L.A. city spat pits Wall Street against unions

L.A. city spat pits Wall Street against unions

Los Angeles city hall, wikimediaThe latest twist in Los Angeles city politics has shed light on an important new trend in fiscal politics. With new urgency, a coalition of public workers unions has demanded Mayor Eric Garcetti and other city leaders scuttle longstanding financial deals with Wall Street banks.

As the Los Angeles Times reported, “L.A. lawmakers voted in August to try to renegotiate the agreements. Now, the unions are stepping up pressure on City Atty. Mike Feuer to file a regulatory complaint alleging that the city was not fully informed of the risks of such deals.”

But in a confidential report sent to lawmakers, Feuer warned these allegations would be so “weak” that courts might even see them as “frivolous,” according to the Times. Caving in to union pressure, he concluded, “can only serve to sully the city’s reputation and credibility in financial circles.”

L.A.’s public pensions negotiations caused the squabble. Garcetti’s team wanted unions to accept pay freezes and higher worker contributions to health care costs. Unions countered that the city was ripped off by bank deals carrying interest rates that could have ended up lower if no deals were signed.

Activists have convinced themselves that an investigation would reveal that Wall Street knowingly bilked the city of L.A. But the city has rejected that idea for a lack of evidence.

The controversy has raised questions about Wall Street’s role in these and other pension struggles, which have become increasingly prominent around the country. Even if the big banks weren’t culpable in the L.A. deals, their related interest in keeping public pensions afloat has ignited a debate of its own.

The big picture

In years past, Wall Street benefited in certain ways from big, complex public pensions. Tuesday’s GOP landslide, however, has underscored the political benefits of opposing them. As big finance has begun to reconsider its position on public unions, the unions themselves have also soured on the relationship.

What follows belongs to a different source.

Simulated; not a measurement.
{"formula": "NbRh3", "space_group": "Pm-3m", "property": "relaxed structure and ground state", "method": {"name": "vdW-DF-cx", "program": "VASP 6.6.1", "in_general": "The crystal is relaxed with density functional theory in VASP, a plane-wave PAW code, using vdW-DF-cx, a nonlocal van der Waals functional, with spin. DFT starts from a learned potential's guess (PET-MAD or PET-OMat) where that lies near the starting structure, and from the starting structure too where the guess goes far. A few collinear magnetic orders are tried wherever a moment survives, and the relaxation keeps the starting symmetry unless such an order lowers it. All this is at 0 K, for perfectly ordered crystals, without zero-point energy, spin–orbit coupling or a Hubbard U. VASP gives the energies, forces and stresses, and our own optimiser moves the atoms and the cell, with the stress corrected for the finite cutoff."}, "values": {"volume_Å3_per_atom": 14.29, "density_g_per_cm3": 11.66, "formation_energy_eV_per_atom": -0.545, "band_gap_eV": 0.0, "magnetic_order": "none"}, "structure": {"cell": {"a": 3.853}, "sites": [["Nb", "1a", 0, 0, 0], ["Rh", "3c", 0, 0.5, 0.5]], "relaxed_in": "vdW-DF-cx", "starting_structure": "a measured one from the Crystallography Open Database", "before_relaxation": {"space_group": "Pm-3m", "cell": {"a": 3.857}, "sites": [["Nb", "1a", 0, 0, 0], ["Rh", "3c", 0, 0.5, 0.5]]}}, "measured": ["Measured at an unlisted temperature: a = 3.857 Å (Transactions of the Metallurgical Society of AIME 230, 1250, 1964; COD 1539040). The relaxed volume is 0.3% smaller."], "notes_on_the_results": {"notes": ["Relaxed NbRh₃: space group Pm-3m, 4 atoms in the primitive cell, 14.29 Å³ per atom, 11.66 g/cm³", "Neighbours: Nb has 12 Rh at 2.72 Å [cuboctahedron]. Rh has 4 Nb at 2.72 Å and 8 Rh at 2.72 Å [cuboctahedron]. The shortest Nb–Nb distance is 3.85 Å.", "Formation energy: −0.545 eV per atom, from bcc Nb (space group Im-3m) and fcc Rh (space group Fm-3m).", "Magnetism: no moments. No lower state came from starting with parallel spins.", "Band gap (vdW-DF-cx): none, so it is a metal. The density of states at the Fermi level, averaged over about 0.1 eV, is 0.53 per eV per atom."]}, "run_times": {"this_calculation": ["VASP, vdW-DF-cx single point, 3 runs (4 atoms, light settings): from 14 s (500 k-points) to 25 s (500 k-points, spin-polarised) on 16 vCPUs (AMD EPYC), summing to 60 s.", "The learned potential PET-OMat, finite-difference Hessian to precondition DFT's relaxation, 2 runs (4 atoms): 9 s each on 4 vCPUs (AMD EPYC).", "VASP, vdW-DF-cx relaxation, 2 runs (4 atoms): 38 s (500 k-points, 2 steps) and 2.1 min (2,048 k-points, 3 steps) on 16 vCPUs.", "VASP, vdW-DF-cx single point with band energies (4 atoms, 686 k-points, bands at 85 k-points): 33 s on 16 vCPUs (Intel Xeon).", "Together these used 69 vCPU-minutes."]}}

As CUNY professor Daniel DiSalvo recently explained, “[U]nions are more often allies than adversaries with investment firms and consultants. The unions want larger pensions. The money mangers want higher fees. Everyone benefits from more expensive pensions — except the current consumers of government services and future generations.”

In DiSalvo’s home state of New York, for instance, “pensions have become more expensive, the funds have increasingly invested in private equities and other risky asset classes in search of higher returns.”

The Empire State has hardly been alone in this regard, of course. The California Public Employees Retirement System made waves when it pulled $4 billion out of its hedge-fund investments. But the even bigger news was other pensions’ refusal to follow suit; even CalPERS retained its hedge fund managers, according to CNBC.

At the same time, private-sector unions have begun to diverge politically from their public-sector brethren.

Nationwide, public-sector unions have become closely associated with busted state budgets and municipal bankruptcy. But while public workers’ jobs have been sheltered, particularly in states like California, private-sector unionized workers have found themselves without the same level of political protection, especially from Democrats willing to staunchly defend public employees.

Losing Democratic voters

In the Wall Street Journal, Steven Malanga recently showed how that process has played out in traditionally Democrat-dominated states like Illinois, Wisconsin, New Jersey and Rhode Island. In Rhode Island, Democratic gubernatorial candidate Gina Raimondo had to run against public-union largesse to prevail in her close race — much to the consternation of grassroots liberals.

If the Journal could be taken as a guide, however, one recent editorial in the wake of Tuesday’s Republican landslide has revealed Wall Street’s current attitude toward public pensions: “The lesson we hope other politicians, Republicans and Democrats, take is that public-union money can be defeated when the cause is just and you stand your ground.”

Although California has not traditionally been thought of as a state hostile to public-sector employees, even the West Coast may shift along with the rest of the country. Rifts in big cities like Los Angeles, and Gov. Jerry Brown’s stated interest in reducing pension sweeteners, could signal bigger changes to come.